Ju’s Story is one of the stories that came out ‘Different Tales', a project begun in November 2005 by the Anveshi Research Centre for Women’s Studies in Hyderabad. The project was a response to their growing realisation that mainstream children’s literature in India is written within a framework that takes the upper caste and middle class child as the norm. A survey they conducted of widely-distributed children’s books showed that the majority of the books reflected conventional ideas of childhood, family and community. The world of the majority of children in India, the world of children from dalit, tribal or other marginalized communities, was excluded.
For me, being part of the discussions of the advisory committee was an illuminating experience. At Tulika we have always made a conscious effort to move away from a middle and upper class sensibility and have tried to make sure that all children can relate comfortably to the stories and pictures. If our publishing had been restricted to English, it would almost certainly have had an urban middle class bias. But we publish in eight Indian languages and often the bulk of our books in regional languages reach the less privileged children. This strongly influences the choice of the stories and illustrations in our books. Publishing in so many languages and making the books accessible to all children has brought up many challenges, right through from the conceptual stage of books to the translation and the printing stages. We continue to learn.
It became clear from the discussions with the Anveshi group that though there were a few books about children from marginalized communities which addressed issues of community and gender, they still reflected an outsider’s view. This would change if the stories were woven around non-normative families or communities and if their everyday experiences and activities were seen as the context in which questions of marginalization and discrimination were addressed. In the Anveshi stories the strong narrative voices of the writers shift the centre of consciousness and alter the normative assumptions about childhood.

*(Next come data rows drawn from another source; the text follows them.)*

Calculated properties

Formula; Symmetry; Theory; Remark; Maximum zone-center phonon frequency (no LO-TO splitting) [cm^-1]
Y3PdZn2; P4/mmm; HSE06; without LO-TO splitting; 171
HSEsol run on indium(III) antimonide (InSb) [I41/amd] (remark: doubtful: it relaxed to a cell whose proportions differ from the given one's by over 8%) finished: volume = 26 Å³ per atom; vs observed: InSb (F-43m): volume 33.85 Å³/atom (diffraction)
optB88-vdW run on Cd3Pd [I4/mmm] finished: density of states within about 0.2 eV of the Fermi level = 0.305 states/eV per atom, mean Fermi velocity = 10.32 10⁵ m/s
MS-PBEl run on NbW [Pmm2] (remark: doubtful: it includes the strain energy of another functional's geometry) finished: formation energy = 0.1 eV per atom
HSE06 run on manganese aluminum germanide (MnAlGe) [I4mm], at the lattice parameters of MnAlSi finished: theoretical band gap = 1.9 eV; vs observed: unstrained MnAlGe (P4/nmm): band gap 0 eV (metallic, no gap)
HSE06 run on PtN2O2 [R-3m], at a pressure of 3 GPa finished: theoretical band gap = 3.4 eV
r2SCAN run on MgCdS2 [R3m], under uniaxial strain of +0.5% in the [0001] direction finished: lowest optical phonon at the zone centre (negative if imaginary) = 60.86 cm⁻¹, mean lattice thermal conductivity at 300 K = 13.24 W/(m K), lattice thermal conductivity across the c axis at 300 K = 14.99 W/(m K), lattice thermal conductivity along the c axis at 300 K = 9.722 W/(m K), mean lattice thermal conductivity at 300 K with a single isotope of each element = 13.78 W/(m K)
PBEsol run on CuAlSiO4 [Imma] finished: lowest optical phonon at the zone centre (negative if imaginary) = -69.22 cm⁻¹
PET-OMat-S (machine-learned potential) run on InAlNSb [P3m1] finished: volume = 22 Å³ per atom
Calculated properties

At the SevenNet-l3i5 (machine-learned potential) level, Ca3TiCBi2 (P-6m2) shows a ΔHf of -0.39 eV/atom.
At the GGA-PBE level, GeSi2 (Cm, #8) (-0.75% uniaxial strain parallel to [001]) shows a distance from Si to its farthest first-shell neighbor of 2.433 Å and an average strain perpendicular to the loading direction of 0.187 %.
According to PBEsol+U, TiIrO4 (P2_1/c, #14) has a N(E) within ~0.4 eV of EF of 0.374 states/eV per atom.
According to GGA-PBE, NaCl-type gallium(III) nitride has a Debye characteristic temperature from elastic data of 689.4 K. In experiments on GaN (P63mc), the Debye temperature is 600 K (298 K).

DFT results

SrBiSe3 (space group C2/m)
functional: DD-PBE0+SOC
theoretical energy gap: 1.04 eV

TaAu (space group P4/mmm)
functional: r²SCAN
theoretical energy gap: 0.00 eV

Calculated properties

porous carbon-doped oxide (SiCOH) with a methyl-to-silicon ratio of 2:3 (Si27C18O45H54 supercell), reaction Si-CH3 + NH3 → Si-NH2 + CH4 of one molecule with one Si-CH3 bond, one bond chosen as representative, 1.83 Å long, coordination 3 O + 1 C at the attacked Si and 3 H + 1 Si at the leaving C, angles to the bond at that C 110°, 110°, 112° by r2SCAN+rVV10 (remark: the glass is a bond-switching model) → zero-point energy correction to the pre-reaction complex energy (relative to the free gas and the empty glass) 0.05 eV, zero-point vibrational energy (ZPVE) correction to the saddle-point energy relative to the free molecule and the gas-free glass -0.06 eV, ZPE of products minus ZPE of reactants (free gas and empty glass as reactants, by-product removed to the gas phase) 0.00 eV
a-In–Ga–Zn–O with cation ratio In:Ga:Zn = 1:1:2, In atom (bonded to 4 O; 3.56 Å from the defect) at interstitial H (charge +1; as a hydroxyl; nearest metals Ga at 2.4 Å, Zn at 2.5 Å, Ga at 3.2 Å, In at 3.3 Å and In at 3.6 Å) by r²SCAN (remark: such values missed their lab check, which had only other elements; a learned potential made the glass) → ¹¹⁵In quadrupolar coupling constant C_Q 140 MHz, η (EFG) 0.32
a single Co adatom on bare NiSi(010), in the setting Pnma, whose b is the shortest axis by transition-state theory on rev-vdW-DF2 with r2SCAN+rVV10's prefactor (remark: the same calculation in r2SCAN+rVV10 missed its lab check on barriers; functionals disagree on its spin; the thin slab distorts; the surface is metastable, as it has a lower form; the prefactor is assumed, and may be tenfold off) → hopping rate per path in the second easiest direction at 25 °C 1.4e-28 s⁻¹, hopping rate per path in the second easiest direction at 100 °C 2.2e-20 s⁻¹, hopping rate per path in the second easiest direction at 250 °C 4.8e-11 s⁻¹, hopping rate per path in the second easiest direction at 400 °C 7.2e-06 s⁻¹
adsorbate-free W(110), intact adsorbed SiF4, coverage = 0.88/nm2 by r2SCAN on r2SCAN+rVV10 geometries (remark: partly dissociated, with a bond stretched by over 18%; at best metastable, as a reacted form is lower) → work function with the adsorbate present 5.36 eV
gas-phase dissociative ionization e⁻ + GaEtCl → GaCl + C2H5⁺ + 2 e⁻ by B2GP-PLYP-D3(BJ)//ωB97X-D3(BJ) (remark: not checked against measurements) → thermodynamic threshold (T = 0 K) 8.77 eV
SiGe (F-43m) with Tl on 6.25% of the Ge sites (1.5×10²¹ cm⁻³), ordered alloy, periodic array of neutral dopants, at the undoped r2SCAN lattice, no spin-orbit coupling by LAK on r2SCAN geometries (remark: not checked against measurements) → E_VBM − EF 0.385 eV, εc − εF 1.276 eV
a-In–Ga–Zn–O with cation ratio In:Ga:Zn = 1:3:6, Zn atom (bonded to 4 O at 1.90 to 2.08 Å), quenched structure 2, no defects by r²SCAN (remark: such values missed their lab check; a learned potential made the glass) → C_Q (e²qQ/h) of ⁶⁷Zn 20.4 MHz, η (EFG) 0.08
clean ruthenium (0001) surface, reaction AlEt3 → AlEt2* + Et* (AlEt3 = triethylaluminium) at a full inhibitor layer of aniline (bound by aniline → C6H6N* + ½ H2; 1.9 per nm²), surface cell area 1.57 nm², p = 10 Pa by transition-state theory on optB88-vdW//r2SCAN+rVV10 (remark: not checked against measurements; from a constrained structure, not a true saddle; with estimated vibrations) → Arrhenius activation energy Ea with the adsorbed state as initial state, T = 250 °C 0.89 eV, log k (base 10, k in s⁻¹) for the surface reaction from the adsorbed state at 250 °C 4.5, log kb (base 10, backward reaction, s⁻¹) at 250 °C 1.9, log10 of the reaction probability at 250 °C -0.1
atomic chlorine adsorbed on L12-structured Al3Zr(111) at one atom per cell, lateral cell area of 116 Å² by r²SCAN → mean Al-Cl bond length between added atoms and substrate 2.54 Å, mean Zr-Cl bond length between added atoms and substrate 2.70 Å
Co/Si-terminated CoSi(100) with adsorbed SiClI2 by rev-vdW-DF2 → nearest-neighbour Si_ads–Co_surf distance 2.18 Å, nearest-neighbour I_ads–Co_surf distance 2.61 Å, Cl–Si bond distance in the adsorbate 2.09 Å, longest Si–I bond in the adsorbed species 2.83 Å
2H-MoTe2 [P63/mmc], H on Te's site by r2SCAN+rVV10 → net atomic charge of H from Bader analysis, defect charge state +1 -0.47 e, net atomic charge of H from Bader analysis, defect charge state 0 -0.43 e
α-cristobalite SiO2(101) surface with 4.9 single silanol groups per nm², band of the symmetric C-H stretch of CH2 bonded to two C (one mode per cell) at the reacting site after the step O-H* + Ru(EtCp)(dmpd) → O-Ru(EtCp)* + Hdmpd (dmpd = 2,4-dimethylpentadienyl), lateral cell size 1.6 nm² by r2SCAN+rVV10 (remark: the product may have lower forms) → average length of the stretching bonds 1.099 Å, bond-projected interatomic force constant in Cartesian coordinates 28.1 eV/Å²
wurtzite Ga0.75Sc0.25N with Y on 8.33% of the cation sites, stress-free, one quasi-random Ga32Sc12Y4N48 cell, single domain by PBEsol (remark: the same calculation in r2SCAN+rVV10 missed its lab check) → piezo coefficient d33 16.0 pm/V, piezo coefficient d31 -6.1 pm/V, piezo coefficient d15 -4.1 pm/V, d33,f (clamped film, along c) 9.25 pm/V
intermediate in the aqueous oxidation of the Si-Ge bond of SiH2F-GeH3 (a cluster model of SiGe) by peracetic acid, 3 further explicit waters, etchant at 1 mol/L, multistep oxidation; at this point: adduct by ωB97M-V/SMD//B3LYP-D4 → Si–Ge(leaving group) Wiberg bond index 0.94, charge of the central Si in Knizia's intrinsic atomic orbital scheme 0.96 e, net atomic charge of the leaving Ge from IAO population analysis 0.15 e, new-bond Si–O Wiberg index 0.37
wurtzite zinc monoxide [P6_3mc], Pt-on-Zn substitution (PtZn), charge +1, spin 1/2, about Cs symmetry, nucleus: O with 4 Zn at 1.98 to 1.99 Å, 3.4 Å from the atom with the most spin by DD-PBE0 on HSE06 geometries → ¹⁷O isotropic hyperfine coupling constant -11.7 MHz, ¹⁷O axial hyperfine parameter b with A∥ = a + 2b -2.40 MHz, oxygen-17 quadrupole coupling constant (QCC) 0.49 MHz, ∫(ρ↑ − ρ↓) dV over the atom's Voronoi cell 0.018 electrons
Cu self-adatom on Cu(100) with 25 at.% Ir in the outermost layer by PBEsol (remark: not checked against measurements; the adatom is partly embedded, or the surface buckles under it; probably depends on the cell's size; the added element's arrangement is assumed) → E_exch, barrier for swapping with a top-layer atom 0.758 eV
unsupported (001) nanosheet comprising 6 cationic layers of orthorhombic Pca21-Hf0.5Zr0.5O2, polarized along c, alternating planes of hafnium and zirconium, ion pairs added at 1 per 26 Å², F⁻ on the positive face and H⁺ on the negative face by r2SCAN on r2SCAN+rVV10 geometries (remark: not checked against measurements) → specific surface energy (mean of both faces, relative to the crystal and free HF at 0 K) 1.19 J/m², energy above the monoclinic bulk (space group P21/c), with HF referenced to the free molecule at 0 K 381.4 meV per cation, bulk energy difference ΔE, parent phase minus monoclinic (P21/c) phase 55.3 meV per cation
gas-phase ion-pair formation e⁻ + InMe(dmp) → In(dmp)⁺ + CH3⁻ + e⁻, dmp: 3-dimethylaminopropyl by ωB97M-V//ωB97X-D3(BJ) (remark: not checked against measurements) → thermodynamic threshold (T = 0 K) 7.59 eV
AbA BaB AbA BaB AbA stacking polytype of 5-layer MoS2, site order: bottom to top, uppercase = anion by LDA (remark: not checked against measurements) → a (fixed at the monolayer value) 3.120 Å, potential step ΔV (upper minus lower vacuum) 0.0 mV, P_2D (out of plane, positive upward) 0.000 pC/m
β-Ga2O3(010) slab with a fluorinated surface holding 11.6 F per nm², ligand transfer F* + GaCl3 → Cl* + GaFCl2, which hands Cl to a top Ga atom (originally bonded to 3 F and 2 O), lateral cell area of 1.37 nm² by rev-vdW-DF2//r2SCAN+rVV10 (remark: r2SCAN+rVV10 missed its lab check on barriers; a higher saddle may lie on the way; a lower path may exist; the ligand ends on another atom; the surface is metastable, as it has a lower form) → effective barrier including desorption, defined as the largest rise from any state to a later state 1.58 eV
fluorite-type cobalt disilicide by PBEsol (remark: not checked against measurements) → G/A (ballistic) across (001) 0.805 ×10¹⁵ S/m², G/A (ballistic) across (110) 0.806 ×10¹⁵ S/m², G/A (ballistic) across (111) 0.835 ×10¹⁵ S/m², direction-averaged specific Sharvin conductance 0.814 ×10¹⁵ S/m²
gaseous NbOF3, name: trifluorooxoniobium by ωB97M-V//ωB97X-D3(BJ) (remark: not checked against measurements) → vertical ionization potential 13.10 eV, adiabatic ionisation potential (AIP) 12.12 eV, vertical electron affinity (VEA) 0.10 eV, electron affinity (adiabatic) 1.17 eV, vertical electron detachment energy of the anion 2.19 eV
Al-terminated Al3Ta(110) with subsurface interstitial O, 3 O adatoms per cell (4.3 nm⁻²), the most weakly bound one moved to its preferred site between 2.15 and 5 Å deep while the rest remain adsorbed by rev-vdW-DF2 → vertical offset of O above the highest atoms of the clean substrate -3.85 Å, O–Al NN distance 1.95 Å, O–Ta NN distance 2.12 Å, distance from O to its nearest O neighbor in the adlayer 5.31 Å, Bader effective charge of O -1.85 e
RhH(CO)4/HCOOH thermal ALD process for Rh on Rh(111), doses: 10 Pa for 2 s then 100 Pa for 10 s, with 5 s purges by a mean-field microkinetic model on optB88-vdW//rev-vdW-DF2 (worse than guessing on published processes) (remark: this model missed its lab check; the model has no sink for the precursor's carbon, so any that stays limits growth) → lowest deposition temperature within the ALD window, scanned from 50 to 400 °C 50 °C
gas-phase dissociative ionization e⁻ + NHEt → CH2=NH + CH3⁺ + 2 e⁻, parent molecule: ethylaminyl radical by PBE0-D3(BJ)//ωB97X-D3(BJ) (remark: not checked against measurements) → thermodynamic threshold (T = 0 K) 11.05 eV
TiN(001)/monoclinic HfO2(010)/TiN(001) capacitor with excess oxygen (7.5 atoms/nm²), O atom (bonded to 3 Hf at 1.99 to 2.23 Å; 2.2 Å from the defect's centre; 3.8 Å into the monoclinic HfO2(010) from the electrode's outer plane) at an O vacancy (1.6 Å into the monoclinic HfO2(010) from the electrode's outer plane) in a stack by r2SCAN ΔSCF (remark: atoms' shifts narrowly missed their lab check; one small model of the interface; a lower structure may be missing; the shift's zero is unsure by a few tenths of an eV) → O 1s binding energy shift referenced to the average in defect-free monoclinic HfO2(010) at 3–5.5 Å from the metal 0.34 eV
orthorhombic titanium monosilicide [Pnma], interstitial H atom (H_{i}) by r²SCAN → defect relaxation volume (192-site supercell) 1.0 Å3, d_min(defect–Ti) 1.96 Å, Bader charge on the H point-defect atom -0.55 e
ceria (ceric oxide) [Fm-3m], Nb-on-Ce substitution (NbCe), using elemental reference phases for the atomic chemical potentials by HSE06 (remark: a hybrid suits this metal reservoir poorly; not checked against measurements) → defect formation energy at mid-gap 2.12 eV, favoured charge state with the Fermi energy at the middle of the band gap 1 e, charge-state +1 formation energy (EF at the VB maximum) 0.30 eV
a-In–Ga–Zn–O with cation ratio In:Ga:Zn = 1:3:2, In atom (bonded to 6 O at 2.11 to 2.41 Å), quenched structure 5, no defects by r²SCAN (remark: such values missed their lab check, which had only other elements; a learned potential made the glass) → ¹¹⁵In quadrupolar coupling constant C_Q 214 MHz, η (EFG) 0.67
noncentrosymmetric orthorhombic Pca2₁ polymorph of Hf0.5Zr0.5O2, Hf16Zr16O64 SQS (one configuration), (111) film strained biaxially by -3%, collective polarization reversal, anions crossing the cation planes, Pbcm-mediated by r²SCAN (remark: the same calculation in r2SCAN+rVV10 missed its lab check; real films switch at far lower fields) → intrinsic coercive field from the maximum slope of the switching path, forward 16.9 MV/cm, ideal coercive field from the steepest point of the switching energy profile, backward 16.5 MV/cm
indium gallium oxide (amorphous, 1 In per 1 Ga), H atom (neighbours In at 1.95 Å (which has 5 O); nearest O at 2.05 and 2.26 Å) with the most spin in its sphere at interstitial H (charge 0; as H on metal; nearest metals In at 1.9 Å, Ga at 2.3 Å, In at 2.5 Å, Ga at 2.9 Å and In at 3.1 Å) by r²SCAN (remark: a learned potential made the glass; the structure isn't a minimum in HSE06; this form is never the stable one in HSE06) → s-channel spin population in the atom's projector augmented-wave sphere 0.246 electrons
a-In–Ga–Zn–O with cation ratio In:Ga:Zn = 4:2:3, In atom (neighbours O at 2.19, 2.19, 2.20, 2.23 and 2.24 Å; H at 1.83 Å; nearest metal Ga at 2.95 Å; 1.83 Å from the defect) at an O vacancy holding one H (charge -1; as H on metal; the missing O was bonded to 3 In; nearest metals In at 1.4 Å, In at 2.1 Å, In at 2.3 Å, Zn at 2.9 Å and Zn at 3.3 Å) by r²SCAN (remark: not checked against measurements; a learned potential made the glass; it may ionize in a larger cell; metals trap two of the electrons, and in HSE06 such forms are almost never as stable as charge +1; without the cell's charged background, about 0.2 eV higher per unit of positive charge; with the core hole its sign may differ) → In 1s binding energy shift in the initial-state approximation, relative to the In mean in the pristine film -0.06 eV, initial-state In 1s core-level binding energy shift relative to the same atom in the defect-free structure -0.16 eV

Ju’s Story by the well-known writer, Paul Zachariah, does just that with great sensitivity. “For Ju, old was new”- the opening phrase jolts the reader into an awareness of Ju’s reality. If a child can’t afford new things, new clothes, new books, new shoes then, of course, for her old things are new things. The story is about the young girl, Ju, finding a letter without an address on it and what she does with it. But it’s the descriptions of Ju getting ready for the new school year, of her excitement at being given hand-me-down books and clothes, and of her emotions when she holds a letter in her hand for the first time in her life, that open up a world in which children have to make do with so little. And yet, there is no sense of ‘victimhood’. The reader does not feel sorry for Ju, the reader identifies with her, whatever the reader’s own experience.
We have adapted Paul’s original story, which was much longer, and made it into a picture book in eight languages – English, Hindi, Tamil, Telugu, Kannada, Marathi, Gujarati and Bangla. The visuals in a picture book add to and comment on the narrative. Illustrator Asma Menon’s Ju is not a cute picture book girl; she’s a strong-minded, high-spirited girl. And yet, the expression of stoicism on her face is very telling. So much of Ju’s experience is implicit in it.
Jus’s Story is the first in a series of stories from the Anveshi series that Tulika plans to publish as picture books. These stories matter. They empower young readers from marginalized communities by making their experience central. They extend the sensitivity and imagination of other young readers. And they extend the awareness of adults who are, after all, the mediators between children and what they read.